Leaders in the 20th century also acted in racist ways in reaction to, and as a reflection of, their times. Both P.M. MacKenzie King and President Franklin Roosevelt set up Japanese internment camps during World War 2. Roosevelt took the decision in response to the bombing of Pearl Harbour and because of concerns about Japanese loyalty to the U.S. once war was declared on Japan. King had similar concerns about national security, but also moved Japanese families away from the coast in response to violent riots targeting Japanese Canadians staged by whites in Vancouver. Being a feminist I would be remiss if I didn’t also mention that women got the vote in Canada in 1922, and were not given “personhood” status until 1929. Any man of note before these dates was almost certainly sexist if not downright misogynistic by modern standards.

There is absolutely no way any of these men could possibly satisfy the current P.C. police. The ideas we promulgate now – of equal rights for all people regardless of race, creed, religion, sex, gender or sexual orientation – were completely unthought of by previous generations. Caucasian North Americans paid lip-service to such ideals in founding documents, but in reality were horribly bigoted. The vast majority of white Christian men and women felt they were intrinsically better than members of other races and religions, and the men also believed they were innately superior to women. It is patently unfair to hold famous men to a higher standard of humanity and egalitarianism than the average person of their time.

These men did important, noteworthy, often nation-building things that merit commemoration. It makes no sense to try and erase them from history by pulling down monuments erected to their memory or rechristening buildings named in their honour. I would suggest the solution is to insist on a more rounded portrayal of them. Most statues bear plaques enumerating the accomplishments of their subjects, so why not simply add more information to these descriptions? Sure he did this wonderful thing, but he also did this terrible thing. Adding additional details would provide viewers a balanced representation of the person being commemorated, thus allowing them to draw more thoughtful conclusions about that individual’s overall merit.
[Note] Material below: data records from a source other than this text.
Calculated properties

Task: estimate the HSE06+D3(BJ) result for a sheet of VTe4 (P4/nbm) (1 layer).
Answer: calculated bandgap energy 0.0 eV

Q: What does r2SCAN+SOC give for the (110) surface plane of Heusler ScPd2Sn (9.2 Å film)?
A: The calculated bandgap energy is 0.0 eV.
As measured, bulk ScPd2Sn (BiF3 type, Fm-3m) has a band gap of 0 eV (a metal, no gap).

Task: estimate the BEEF-vdW result for the (001) surface plane of FeNiSe4 (P2_1/c, No. 14) (11.5 Å film).
Answer: calculated bandgap energy 0.0 eV

Q: What does HSE03 give for the (101) surface plane of RhNi4Al5 (P4/mmm, No. 123) (8.5 Å film)?
A: The calculated bandgap energy is 0.0 eV.

Q: What does HSEsol give for a 2D form of CaSb2F12 (C2, No. 5) (1 layer)?
A: The calculated bandgap energy is 7.4 eV.

Q: What does HSE06 hybrid DFT give for the (100) surface plane of nickel selenide (P4_2/mnm, No. 136) (9.6 Å film)?
A: The calculated bandgap energy is 0.0 eV.

Task: estimate the HISS+SOC result for a sheet of HfSSe (Cm) (2 layers).
Answer: calculated bandgap energy 1.7 eV

Task: estimate the HISS result for InAl2NP2 (I-4m2, No. 119).
Answer: calculated bandgap energy 1.5 eV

Also, school textbooks need to contain more thorough and truthful depictions of men like Macdonald and Brown, tempered by information about the general feelings of superiority held by the average white Canadian at the time. Textbooks need to contextualize the information they convey, explaining the broader society in which historical events occurred.
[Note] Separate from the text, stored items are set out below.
Simulation summary

Sr3ZnN in R-3m, #166 was studied in PBEsol, where its DOS within ~0.4 eV of E_F equals 0.758 states/eV per atom.
A (110)-oriented surface of Zr4Zn3Al in P4/mmm, #123 (10.8 Å slab) was studied in r²SCAN, where its surface energy equals 1.7 J/m2.
Within PBEsol, Sr5Ca3Si4 in Pm is found to have a calculated maximum gap around the Fermi energy of 0.302 eV and a calculated HOMO-LUMO energy gap ΔE_HL of 0.302 eV.
La8Ga6AlTl in Fmm2, #42 was studied in vdW-DF-cx (remark: doubtful: it includes the strain energy of another functional's geometry), where its energy of mixing ΔE_mix (reference states: La4Ga3Al and La4Ga3Tl, both in space group Pmm2) equals 1.611 meV per atom.
Within PBEsol+DMFT, a vanadium-on-Zn substitution in spinel zinc gallate (1 in every 4 substituted) is found to have a highest long-lived on-site d-electron moment in the paramagnetic (PM) phase of 2.883 μB and a largest instantaneous d-shell magnetic moment of 2.956 μB.
Within SevenNet-l3i5 (machine-learned potential), a (101)-oriented surface of Y2ScCu3 in P4/mmm, #123 (15.9 Å slab) is found to have a surface energy of 1.1 J/m2.
A (100)-oriented surface of SrTeF6 in C2/m, #12 (8.9 Å slab) was studied in PBEsol, where its ⟨d_NN⟩ equals 2.074 Å, its film thickness (nucleus to nucleus) equals 8.283 Å and its minimum nearest-neighbour distance equals 1.890 Å.
Within r²SCAN, a Br-on-S substitution (Br(S)) in Rh3Bi2S2 in I213, #199 (1 in every 8 substituted) is found to have a DOS within ~0.4 eV of E_F of 0.482 states/eV per atom.
Within r2SCAN+rVV10, a Mg-on-Ag substitution (Mg(Ag)) in CsAgTeS3 in P21/c, #14 (1 in every 4 substituted) (remark: doubtful) is found to have a total spin moment per cell of 1 μB.
PtAg4Cu3 in Pmmm, #47 was studied in r2SCAN+SOC (remark: doubtful: it includes the strain energy of another functional's geometry), where its E_f equals 0.1 eV atom⁻¹.
Within PBEsol, BaMg5Ga2 in Immm is found to have a calculated bandgap energy of 0.0 eV.
Within r²SCAN, a (101)-oriented surface of BaFe2Si2 in I4/mmm, #139 (3.8 Å slab) (remark: doubtful: the reference from which the result counts may be unsound) is found to have a surface energy of 1.1 J/m2.
Within LDA+U, RbH4VO2F4 in C2/c is found to have a largest atomic spin magnetic moment of 1.847 μB.
Within AM05, VMnFeCo in F-43m, #216 (remark: doubtful) is found to have a magnetization M of 1.2 Bohr magnetons per atom.
Hf3NbMo2N6 in R3 was studied in PBEsol, where its DOS within ~0.4 eV of E_F equals 0.270 states/eV per atom.
Within HSE06, a (11-20)-oriented surface of RbK2Bi in P-6m2, #187 (15.4 Å slab) is found to have an E_vac − E_CBM of 2.5 eV.
In3Al2N2P3 in R3m, #160 was studied in PBEsol, where its lowest zone-center optical phonon frequency (negative if imaginary) equals 39.40 cm-1.
Within TASK, SnCdSTe in Pmmn is found to have a DOS within ~0.4 eV of E_F of 0.085 states/eV per atom.
Within vdW-DF-cx, a Re-on-Mn substitution (Re(Mn)) in MnPdCu4 in F-43m, #216 (1 in every 4 substituted) (remark: doubtful: it includes the strain energy of another functional's geometry) is found to have a substitution energy of 1.2 eV.
A Zn-on-Ag substitution (Zn(Ag)) in Ni3AgCu2Sn2 in P-4m2, #115 (1 in every 4 substituted) was studied in r2SCAN+SOC, where its DOS within ~0.4 eV of E_F equals 0.487 states/eV per atom.
A Cd-on-Ag substitution (Cd(Ag)) in CrAg3Se4 in P-43m, #215 (1 in every 12 substituted) was studied in r²SCAN, where its unit cell dimension a equals 6.229 Å, its avg. dopant–NN distance (4 neighbors) equals 2.637 Å and its change in cell volume per atom equals 0.917 %.
Within TM, Se substituting for Br in K2RuBr6 in Fm-3m (1 in 24) (remark: doubtful: it includes the strain energy of another functional's geometry) is found to have a substitution energy of 1.2 eV.
Within r²SCAN, a neutral In-on-Hf antisite (next to 2 Hf, 2 In and 10 Zn) in Hf2Zn3In in Fmmm (36-atom cell, from the pure elements) is found to have a defect formation energy of 1.3 eV.
Within r²SCAN, a neutral As-on-P antisite (As(P)) (site 1 of 2) in Al4P3As in Pmm2, #25 (32-atom supercell, referenced to the pure elements) is found to have a defect formation energy of 0.2 eV.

I suspect that my union’s insistence on taking Sir John A. Macdonald’s name off of Ontario schools was an example of virtue signalling. It was their way of saying, “Look how woke we are. Kudos to us!” Their decision undervalues the massive importance to our country of the man they are thus disparaging, and overlooks the pressures and realities that forced him into his most racist acts. Perhaps a better way forward for teachers’ federations would be to insist on a history curriculum that includes an exploration of the long-standing mistreatment of indigenous and non-white people in Canada at large, and to ensure that schools built in the future are dedicated to Indigenous Canadians who have made a difference. Sir John A. Macdonald was not a bad man for treating natives and Chinese immigrants poorly; he was simply an average 19th century white man who acted on political imperatives and the prevailing norms of his time. Luckily for us he founded our nation in the process.